I am after some advice on how I can use the VMware server to its maximum potential. I would like to install a training software to 10 pcs so to train people. I have to tell you that the software is quite demanding and the use of an Oracle database is necessary as well.

I thought that the VMware solution might be a good idea so to keep all pcs clean (by going back to an original snapshot) after every training session. However, I am a little bit confused.

I am also thinking of installing the VMware server to my physical server where I can create 10 partitions running windows XP professional. I will have to install the software+database to one of the virtual pcs partitions and then import this to all the rest of the virtual machines. The trainees can then log into those 10 virtual machines of the server. I am quite worried about the speed of the network and how this can respond to all the simultaneous requests from the trainees. Do you think that this can be an issue?

Another idea would be to install 10 VMware servers (since it is free) to each trainee's pc and make snapshots so that when the virtual pcs are rebooted they can all go back to an original configuration. I do not know.....I am a little bit confused.

My aim here is to always go back to an original project/database configuration. I may be wrong in the approach I am taking.

I would also like to make a "global solution". I mean to be able to distribute the virtual machine to all other pcs in my company. However, the rest of the pcs might not have the same hardware installed. Does that mean that the image will not be compatible? How can I get around this problem as well? How can I make a global image irrespective of the hardware being used?

Any suggestions?

Your help will be very much appreciated.


RE: VMware server help

Another option that you have is to use VMware Workstation (ther Server version may also work) to create the desired guest OS files and then use "VMware Player" on the local workstations to run that disk file.  If they all have dvd drives, and you make the OS disk small enough, you can even put it on DVD, thereby always having a gold image to start off with.

As to your last question, VMware IS the tool that will allow you to get away from the problem of incompatable hardware, as the guest OS's will see the hardware presented as a very basic set of identicle hardware.  The VMware software handles the driver translation, thereby creating the "Vituralization Layer" that they use to actually run the guest OS's in.  The different products all do it slightly differently, but in a nutshell you're running the guest OS's on the same virtual hardware reguardless of the physical hardware.

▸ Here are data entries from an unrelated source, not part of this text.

Output of a DFT surrogate for known or invented materials (not first-principles results).

TiCr<sub>3</sub>P<sub>2</sub>Se<sub>4</sub> [C2/m] / ML-r2SCAN+rVV10 / bulk elastic modulus: 72 GPa
amorphous Si59C17P14Li10 oxide / ML-r2SCAN with HSE06's shift (remark: a learned potential made the glass; this method failed a lab check) / estimated Tauc gap: 7.17 eV
C2/c Nb<sub>2</sub>O<sub>5</sub>(100) deposited on F-43m BeTe(110) / ML-r2SCAN+rVV10 with HSE06 band edges / VBO (Nb<sub>2</sub>O<sub>5</sub> − BeTe): -3.65 eV
Ta<sub>6</sub>Mn<sub>5</sub>Ir [Immm] / ML-DFT (r2SCAN) / formation energy: -0.20 eV/atom
CaMg<sub>2</sub>Pd<sub>4</sub>Rh<sub>2</sub>N<sub>6</sub> [I4/mmm], (001) facet / ML-DFT (r2SCAN) / γ<sub>surf</sub>: 1.02 J m⁻²
SiN:H glass (48 at.% Si, 43 at.% N and 9 at.% H, 2.243 g/cc) / ML-DFT (r2SCAN) (remark: a learned potential made the glass) / ε(0): 8.3
amorphous Si79Y21 oxynitride with 18% N / ML-r2SCAN+rVV10 (remark: a learned potential made the glass) / material density: 3.11 g/cm^3
a-La<sub>0.8</sub>Nd<sub>0.2</sub>O<sub>0.91</sub>N<sub>0.39</sub> deposited on GaN / ML-r2SCAN with hybrid band edges (remark: a learned potential made the glass; this method failed a lab check; 4f levels left out) / conduction band offset (La<sub>0.8</sub>Nd<sub>0.2</sub>O<sub>0.91</sub>N<sub>0.39</sub> relative to GaN): 0.50 eV
non-crystalline tungsten-germanium-boron (68 at.% W, 11 at.% Ge and 21 at.% B) / ML-DFT (r2SCAN) (remark: a learned potential made the glass) / material density: 15.99 g/cm^3
SiBN:H glass (37 at.% Si, 11 at.% B, 17 at.% N and 35 at.% H, 2.102 g/cc) / ML-DFT (r2SCAN) (remark: a learned potential made the glass) / ε(0): 9.4
MgSe/In<sub>0.1875</sub>Ga<sub>0.8125</sub>As<sub>0.4375</sub>P<sub>0.5625</sub>, strained to In<sub>0.625</sub>Al<sub>0.375</sub>As (001) / ML-HSE06 + SOC (remark: this method failed a lab check) / CBO (In<sub>0.1875</sub>Ga<sub>0.8125</sub>As<sub>0.4375</sub>P<sub>0.5625</sub> − MgSe): -0.69 eV
AlV12Sn2Ge4C2 [R-3], (3-2-12) surface / ML-DFT (r2SCAN) / E<sub>ads</sub> of OH (r2SCAN): -1.93 eV
Ga<sub>2</sub>Al<sub>2</sub>Sb<sub>3</sub>As [C2], v<sub>As</sub> defect, Δμ at the growth limit of lowest defect ΔH<sub>f</sub> / ML-r2SCAN with HSE06 band edges (remark: further charges may be stable) / defect formation energy with E<sub>F</sub> halfway between the VBM and CBM: 2.57 eV
HfNi<sub>2</sub>Si<sub>2</sub> on AlN(0001) / ML-r2SCAN with HSE06 band edges (remark: this method failed a lab check) / Schottky barrier to the conduction band: 2.41 eV
Li<sub>3</sub>LaN<sub>2</sub> [Ia-3], (110) facet / ML-DFT (r2SCAN) / ionization energy: 2.50 eV
Cs<sub>4</sub>PbF<sub>6</sub> [R-3c] / ML-DFT (r2SCAN) / high-frequency dielectric constant ε<sub>∞</sub> (r2SCAN): 2.43
BaGeO<sub>3</sub> (barium germanate) [P2<sub>1</sub>2<sub>1</sub>2<sub>1</sub>], Al<sub>Ge</sub> defect / ML-DD-RSH-CAM (remark: further charges may be stable) / acceptor ionization energy (1-/0): 3.20 eV
K<sub>2</sub>CdSiSe<sub>7</sub> [Cm] / ML-r2SCAN+rVV10 / modulus of elasticity in shear: 9.2 GPa
Ti<sub>8</sub>Nb<sub>3</sub>TaO<sub>26</sub> [P2/c] / ML-DFT (r2SCAN) / modulus of elasticity in shear: 82 GPa
FrFe(TeO4)2 [C2/m] / ML-DFT (r2SCAN) / valence-band hole effective mass: 5.2 mₑ
interface between Zr<sub>3</sub>Rh and a-Al<sub>2</sub>O<sub>3</sub>, with 7 O/nm² at the interface / ML-DFT (r2SCAN) (remark: a learned potential made the glass) / unrelaxed work of adhesion: 2.89 J m⁻²
SrB4S7 [Pmn21], B on S's site, in the growth that favours it most / ML-r2SCAN with HSE06 band edges (remark: further charges may be stable) / defect formation energy with E<sub>F</sub> halfway between the VBM and CBM: 2.63 eV
1L-GeS on a VTe<sub>2</sub> electrode / ML-r2SCAN+rVV10 with HSE06 band edges (remark: this method failed a lab check) / Schottky barrier to the conduction band: 1.67 eV
CaInSnO<sub>4</sub> [P4<sub>1</sub>] / ML-r2SCAN+U / formation energy: -2.19 eV/atom
Hf4TiN5 [I4/m], (121) surface / ML-RPBE / E<sub>ads</sub>(O) from RPBE: -1.32 eV
Sc<sub>8</sub>AlC<sub>4</sub> [P-6m2] / ML-DFT (r2SCAN) / modulus of elasticity in shear: 54 GPa
P63/mmc PtSn(10-10) on C2/c Y2GeO5(10-1) / ML-r2SCAN+rVV10 with HSE06 band edges (remark: this method failed a lab check) / Schottky barrier to the conduction band: 1.87 eV
monolayer WSi2N4 on Td-WTe2 / ML-r2SCAN+rVV10 / rigid work of separation: 0.27 J m⁻²
Pa<sub>2</sub>CuAu<sub>3</sub> [Fmmm], (011) facet / ML-DFT (r2SCAN) / work function Φ: 3.77 eV
Cr<sub>3</sub>Si on CdSe(0001) / ML-DFT (r2SCAN) / interfacial energy σ: 1.68 J m⁻²
Mg<sub>2</sub>Ta<sub>3</sub>Be<sub>12</sub>N<sub>10</sub> [P-3m1] / ML-DFT (PBEsol) / formation energy: -1.09 eV/atom
RuO<sub>2</sub> on CdZnTe<sub>2</sub>(001) / ML-DFT (r2SCAN) / interfacial energy σ: -0.27 J m⁻²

VMware Player is given away free, and can be found here.
You will still need to build the disk files for the OS's in a different VMware product, unless one of the Virtual Appliances can fit your needs.  Something like the browser appliance.  http://www.vmware.com/vmtn/appliances/directory/browserapp.html
Of course, there are hundreds of other appliances on their website that may do the trick for you, however most of them are based on Linux.  They have a nice search page for them here:  http://www.vmware.com/vmtn/appliances/directory/cat/48/

I hope that helps your efforts,

RE: VMware server help

The simplest way to accomplish your task is to use VMWare workstation in undo mode.
this will give you the option of having a disk that once powercycled will keep the clean image you started with and ignore anything else you have done.
VMWare server will be too intensive for your requirements and you will need too much on the hardware requirements.
VMware server does not really like XP either, it was designed for Server OS and I found it quite a unstable and unpredictable OS(XP) on this software.